When it came to butchering positions of promise, Saracens were too culpable for their own good in the first half, and after Jackson's opening penalty – he would miss only with his last attempt, the touchline conversion of Jack's late score – Biarritz led through Romain Cabannes' try from Damien Traille charging Andy Farrell down, and a conversion and penalty by scrum-half Julien Dupuy. On a handful of occasions Saracens' forwards forced Biarritz back through several phases, only for a fumble to ruin it.
And Biarritz had turned up in the mood for a scrap, keen to enhance their record of reaching at least the quarter-finals in six out of the seven years. Benoit August, the hooker, was warned for giving Jackson a right-hander, then Jackson felt the fingertips of Dupuy scraping across his face, again in a grapple after play had moved on.

________________________________________

TASK TO CARRY OUT: According to the text on Saracens and Biarritz, which player was warned for giving Jackson a right-hander?

________________________________________

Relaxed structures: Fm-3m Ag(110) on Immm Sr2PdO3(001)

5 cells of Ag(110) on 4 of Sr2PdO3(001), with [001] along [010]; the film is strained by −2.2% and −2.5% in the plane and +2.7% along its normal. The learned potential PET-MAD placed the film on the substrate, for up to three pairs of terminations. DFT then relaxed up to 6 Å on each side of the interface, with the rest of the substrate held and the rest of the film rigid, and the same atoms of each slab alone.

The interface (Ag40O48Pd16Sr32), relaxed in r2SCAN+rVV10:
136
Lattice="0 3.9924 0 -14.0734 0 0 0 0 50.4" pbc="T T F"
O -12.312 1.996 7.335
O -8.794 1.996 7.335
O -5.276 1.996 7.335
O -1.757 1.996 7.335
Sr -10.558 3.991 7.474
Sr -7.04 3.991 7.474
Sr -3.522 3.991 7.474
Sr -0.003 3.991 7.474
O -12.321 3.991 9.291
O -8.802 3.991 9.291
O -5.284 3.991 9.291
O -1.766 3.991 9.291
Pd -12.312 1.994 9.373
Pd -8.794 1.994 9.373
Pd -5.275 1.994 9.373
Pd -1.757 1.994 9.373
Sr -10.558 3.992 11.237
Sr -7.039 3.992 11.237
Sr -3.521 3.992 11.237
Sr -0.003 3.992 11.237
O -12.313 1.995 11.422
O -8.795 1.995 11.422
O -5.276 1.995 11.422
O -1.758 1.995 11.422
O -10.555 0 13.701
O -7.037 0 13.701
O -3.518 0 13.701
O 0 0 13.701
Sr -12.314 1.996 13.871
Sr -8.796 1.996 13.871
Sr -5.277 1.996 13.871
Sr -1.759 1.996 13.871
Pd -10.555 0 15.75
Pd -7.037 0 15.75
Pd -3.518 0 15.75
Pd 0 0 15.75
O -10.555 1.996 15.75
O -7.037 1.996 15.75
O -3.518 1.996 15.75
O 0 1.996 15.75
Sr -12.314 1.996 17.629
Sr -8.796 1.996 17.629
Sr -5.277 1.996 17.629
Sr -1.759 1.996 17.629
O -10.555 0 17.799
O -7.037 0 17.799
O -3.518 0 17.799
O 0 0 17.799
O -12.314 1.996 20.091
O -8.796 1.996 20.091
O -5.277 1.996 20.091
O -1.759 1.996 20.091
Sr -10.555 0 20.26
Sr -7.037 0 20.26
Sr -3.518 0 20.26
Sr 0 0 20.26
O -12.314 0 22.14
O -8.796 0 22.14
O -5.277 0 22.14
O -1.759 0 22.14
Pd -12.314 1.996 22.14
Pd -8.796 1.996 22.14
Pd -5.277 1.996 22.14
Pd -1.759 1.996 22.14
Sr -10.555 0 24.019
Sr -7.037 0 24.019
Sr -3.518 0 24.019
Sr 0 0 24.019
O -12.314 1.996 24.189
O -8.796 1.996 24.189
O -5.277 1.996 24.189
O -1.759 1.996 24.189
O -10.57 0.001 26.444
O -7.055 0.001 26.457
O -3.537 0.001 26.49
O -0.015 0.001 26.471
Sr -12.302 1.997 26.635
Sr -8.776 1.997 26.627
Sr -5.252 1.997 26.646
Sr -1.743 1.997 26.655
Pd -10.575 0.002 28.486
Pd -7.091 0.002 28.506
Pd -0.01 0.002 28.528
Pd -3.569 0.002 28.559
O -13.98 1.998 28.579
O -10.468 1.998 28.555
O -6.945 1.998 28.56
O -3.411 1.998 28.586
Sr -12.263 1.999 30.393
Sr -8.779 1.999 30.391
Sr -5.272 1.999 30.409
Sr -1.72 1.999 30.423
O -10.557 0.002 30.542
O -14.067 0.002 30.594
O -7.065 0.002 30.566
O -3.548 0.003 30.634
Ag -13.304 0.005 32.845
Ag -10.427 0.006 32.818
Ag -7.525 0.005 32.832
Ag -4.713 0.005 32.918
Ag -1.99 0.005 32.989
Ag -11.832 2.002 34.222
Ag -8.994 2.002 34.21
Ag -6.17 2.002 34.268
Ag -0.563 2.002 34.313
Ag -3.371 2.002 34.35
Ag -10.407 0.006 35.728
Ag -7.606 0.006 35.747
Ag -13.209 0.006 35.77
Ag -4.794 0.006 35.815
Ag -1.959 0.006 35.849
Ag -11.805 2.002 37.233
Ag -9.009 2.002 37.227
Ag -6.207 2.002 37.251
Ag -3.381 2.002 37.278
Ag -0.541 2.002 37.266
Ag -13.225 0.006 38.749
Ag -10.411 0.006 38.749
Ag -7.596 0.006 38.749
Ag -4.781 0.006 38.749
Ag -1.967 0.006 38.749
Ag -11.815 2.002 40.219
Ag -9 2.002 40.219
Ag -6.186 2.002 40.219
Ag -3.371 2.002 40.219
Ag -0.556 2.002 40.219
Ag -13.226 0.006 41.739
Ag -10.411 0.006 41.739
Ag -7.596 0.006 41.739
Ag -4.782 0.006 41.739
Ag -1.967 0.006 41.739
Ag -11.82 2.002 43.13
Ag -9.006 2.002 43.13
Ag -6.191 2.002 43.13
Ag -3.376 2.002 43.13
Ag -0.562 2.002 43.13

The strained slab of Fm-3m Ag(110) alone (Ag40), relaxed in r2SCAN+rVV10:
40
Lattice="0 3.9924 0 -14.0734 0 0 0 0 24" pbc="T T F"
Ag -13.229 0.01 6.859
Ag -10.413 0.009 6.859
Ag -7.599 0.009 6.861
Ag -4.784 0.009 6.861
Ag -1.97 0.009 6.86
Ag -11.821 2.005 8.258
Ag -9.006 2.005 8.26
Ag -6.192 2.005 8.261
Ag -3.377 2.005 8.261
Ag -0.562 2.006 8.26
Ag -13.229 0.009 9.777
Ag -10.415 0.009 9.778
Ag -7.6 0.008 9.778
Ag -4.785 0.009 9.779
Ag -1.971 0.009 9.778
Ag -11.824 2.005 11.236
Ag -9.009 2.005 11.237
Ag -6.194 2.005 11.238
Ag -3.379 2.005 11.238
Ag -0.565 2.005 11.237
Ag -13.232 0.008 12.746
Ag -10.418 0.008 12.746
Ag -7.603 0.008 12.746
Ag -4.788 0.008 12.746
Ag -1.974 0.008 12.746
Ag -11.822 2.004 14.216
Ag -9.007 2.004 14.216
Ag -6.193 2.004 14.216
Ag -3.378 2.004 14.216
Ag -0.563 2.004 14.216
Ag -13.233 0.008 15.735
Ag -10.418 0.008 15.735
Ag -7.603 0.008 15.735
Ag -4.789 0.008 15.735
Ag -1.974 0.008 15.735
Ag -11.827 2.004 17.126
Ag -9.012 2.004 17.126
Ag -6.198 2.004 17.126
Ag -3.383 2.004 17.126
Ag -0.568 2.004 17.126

________________________________________

ANSWER SECTION: Benoit August, the hooker